Kevin Bolton, 36, a friend who works at Adventure Cycling in Winter Springs, texted me around Thanksgiving with the invite to embark on a self-supported ride coast to coast joined by bike mechanic Ben Chalone, 27, who designed the route.
Over several days and 270 miles, we pedaled from St. Pete Beach to Ormond Beach, navigating our way through lush greenery of the Nature Coast and over the ancient sand dunes of Ocala National Forest.
Other than a weeklong bikepacking journey in 2014 from my hometown of Pittsburgh to Washington, D.C., my cycling experiences have been limited to day trips.
Though there is a paved path from coast to coast, this route was set to take us along dirt trails — meaning I would have to outfit my full-suspension mountain bike with bags for camping gear and clothes.

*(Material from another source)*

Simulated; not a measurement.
{"formula": "YP5O14", "space_group": "C2/c", "property": "point defect", "of": {"defect": "F on O's site", "site": ["O", "8f", 0.0769, 0.0655, 0.087]}, "method": {"name": "DD-RSH-CAM supercell at one k-point, with the atoms held where r²SCAN left them after a search in PBEsol, and corrected for its size", "program": "VASP 6.6.1, with our DFT code for the band gap and the permittivities, and pydefect 0.10.1 for the correction", "known_error": "Seventeen donors' levels were 0.19 eV from measured ones on average, but the six deeper than 0.1 eV were 0.4 off and the worst 1.7."}, "notes": ["Charges from +1 to −1 were calculated, in a supercell of 80 atoms whose images lie 9.1 Å apart. There, at one mean-value k-point, away from Γ, VASP relaxed 13 defect structures with PBEsol, and then, with r²SCAN, the best at each charge that the defect held. A relaxation stops, often at its first step in the second functional, once it is predicted to gain under 4 meV more in the first or 8 meV in the second, and that gain is counted. One that runs out of steps may have up to 50 meV left. The size correction (after Kumagai and Oba) uses a static permittivity of 5.6 to 6.1 by axis. Of three sites it is on the one that is lowest at a charge of +1, by 0.15 and 1.67 eV in PBEsol. Its other charges were started only there, and on another site its levels may differ. Of the 14 sites that O has, only three were calculated.", "Only the nearest neighbours are listed, so longer bonds may be left out.", "In our tests on nine oxides of Zn, Cd or main-group metals, DD-RSH-CAM's gap was always wider than the measured one, by 0.7 eV on average. So this gap may be too wide, and levels may lie nearer one edge or both than is given.", "The remaining notes are on the crystal's structure and ground state.", "The gap in r²SCAN is typically 20 to 30% too narrow, by our tests."], "caution": "Some of these results are doubtful; see the notes after them.", "structure": {"cell": {"a": 12.919, "b": 12.791, "c": 12.467, "beta": 91.43}, "sites": [["Y", "4e", 0, 0.0201, 0.25], ["Y", "4e", 0, 0.4684, 0.25], ["P", "8f", 0.0239, 0.3486, 0.5336], ["P", "8f", 0.146, 0.034, 0.9996], ["P", "8f", 0.1488, 0.1683, 0.6029], ["P", "8f", 0.1779, 0.2483, 0.2605], ["P", "8f", 0.1823, 0.3632, 0.8906], ["O", "8f", 0.0239, 0.3983, 0.4273], ["O", "8f", 0.0602, 0.4028, 0.6327], ["O", "8f", 0.0769, 0.0655, 0.087], ["O", "8f", 0.0855, 0.2393, 0.5223], ["O", "8f", 0.0899, 0.1287, 0.693], ["O", "8f", 0.0918, 0.3019, 0.9437], ["O", "8f", 0.113, 0.038, 0.8863], ["O", "8f", 0.1161, 0.1549, 0.2844], ["O", "8f", 0.1291, 0.3491, 0.2322], ["O", "8f", 0.1527, 0.4516, 0.8219], ["O", "8f", 0.1935, 0.0822, 0.5273], ["O", "8f", 0.2419, 0.2731, 0.8348], ["O", "8f", 0.2441, 0.2375, 0.636], ["O", "8f", 0.2496, 0.3966, 0.9916]], "relaxed_in": "r²SCAN", "starting_structure": "a calculated one from the Materials Project"}, "values": {"host_band_gap_eV": 10.35, "stable_charges": [1, -1], "transition_levels": [{"charges": "+1/-1", "above_valence_band_eV": 6.56, "below_conduction_band_eV": 3.79}]}, "ground_state": {"method": "r²SCAN", "program": "our DFT code", "energy_above_hull_meV_per_atom": 0, "magnetic_order": "none"}, "notes_on_the_results": {"notes": ["VASP then ran DD-RSH-CAM on three of the defect's structures and on the perfect cell, with the atoms held. Those are the states that were stable in r²SCAN or might become so, and the hybrid hasn't tested any other charge. The valence-band top is the perfect cell's highest level, moved by r²SCAN's step from its k-point to the true top, and the gap of 10.4 eV is DD-RSH-CAM's by our DFT code. DD-RSH-CAM's share of exact exchange falls from 100% at short range to 39% at long range, which is the inverse of the crystal's electronic permittivity, and is half way between at 0.3 Å.", "As the Fermi level rises through the gap, the defect's charge goes from +1 to −1. (+1/−1) lies 6.56 eV above the valence-band top and 3.79 eV below the conduction-band bottom. It takes more than one electron at once (negative U), and there the charge 0 lies 0.88 eV higher.", "Counting from the valence-band top, the study from r²SCAN's energies, in HSE06's gap of 7.5 eV, has (+1/−1) at 4.34 eV. That puts (+1/−1) 3.15 eV below HSE06's conduction-band bottom.", "At a charge of +1, it has 1 P at 1.55 Å, where O had 1 P at 1.48 Å, and lies 0.3 Å off the site. At a charge of −1, it has 1 Y at 2.06 Å, where O had 1 P at 1.48 Å (of which 1 P is now 3.26 Å away), and lies 0.4 Å off the site, and one P atom has moved 1.4 Å away from the defect's site.", "At a charge of +1, DD-RSH-CAM leaves a force of 1.8 eV/Å, net of any in the perfect cell, on an atom, so that state might gain up to some tenths of an eV by relaxing."]}, "run_times": {"this_property": ["Our DFT code, r²SCAN DFPT permittivity and Born charges with their ground state (80 atoms, 12 k-points, further k-points of its own for the field's response): 48 s on 16 vCPUs (AMD EPYC).", "Our DFT code, RPA@r²SCAN dielectric matrix at one q-point with its ground state (80 atoms, 1 k-point, 4,296 empty bands, 100 eV screening cutoff): 6.8 min on 16 vCPUs (AMD EPYC).", "Our DFT code, DD-RSH-CAM single point (80 atoms, 9 k-points): 5.1 min on 32 vCPUs (Intel Xeon).", "Our DFT code, DD-RSH-CAM's screened stand-in single point with band energies (80 atoms, 9 k-points, bands at 1 k-point): 8.0 min on 32 vCPUs (Intel Xeon).", "Our DFT code, r²SCAN single point (80 atoms, 12 k-points): 15 s on 16 vCPUs (AMD EPYC).", "Our DFT code, HSE06 single point with band energies (80 atoms, 9 k-points, bands at 1 k-point): 5.8 min on 32 vCPUs (AMD EPYC).", "Our DFT code, r²SCAN single point with band energies (80 atoms, 30 k-points, bands at 4 k-points): 22 s on 16 vCPUs (AMD EPYC).", "Our DFT code, r²SCAN DFPT Γ-point phonons, permittivity and Born charges with their ground state (80 atoms, 12 k-points, further k-points of its own for the field's response): 7.9 min on 16 vCPUs (AMD EPYC).", "pydefect, finite-size charge corrections, 14 runs: 2 to 3 s each on 4 vCPUs, summing to 30 s.", "Its runs, timed or not, include those on the perfect crystal, and the semilocal search for the defect's structures."]}}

I accomplished this by borrowing equipment from bikepacking enthusiast J.C. Mazza, who works at Kyle’s Bike Shop in Orlando. In addition to securing gear, my cycling legs needed some waking up before attempting this feat. As days counted down to our Feb. 15 departure, I tried to wrestle myself into biking shape by going on rides four days in a row, mostly around 20-25 miles each.
We aimed for a 5:30 a.m. start on that Saturday when we began our journey. A busy week left me no time to sleep on the night before what was supposed to be a 100-mile day.
I don’t know where I’d be without energy drinks and the stubborn persistence it took to drag my tired self to Upham Beach Park in St. Pete Beach for a pre-dawn start. I also owe a major kudos to my girlfriend, Karissa, for agreeing to shuttle me there in the middle of the night.
By the light of flashlights, our significant others snapped photos of us looking groggy but determined with the width of Florida in front of us to conquer.
To ensure we truly rode from coast to coast, we wheeled our bikes across the sand to touch the Gulf with our tires. The saltwater made my brakes squeak all morning, but making our start official was worth it.
The first stretch of day one sent us north on the paved Pinellas Trail, which brought countless road crossings on covered bridges requiring us to muscle our way to the top then speed down.
As the sun rose high in the sky, we found a break from heat as we pedaled through Jay B. Starkey Wilderness Park — more than 8,300 acres with plenty of shade. The natural scenery took us away from urban centers and blessed us with full immersion in pine flatwoods.
The next chapter of our day tested us as we battled midday heat on the Suncoast Trail with cars flying past — just a fence separating us from Suncoast Parkway.
As we cycled on, we stopped for a respite under shade from a magnificent live oak named the Spirit Tree. Its wide branches were adorned with hundreds of ornaments and wind chimes, many of which seemed to pay tribute to lost loved ones.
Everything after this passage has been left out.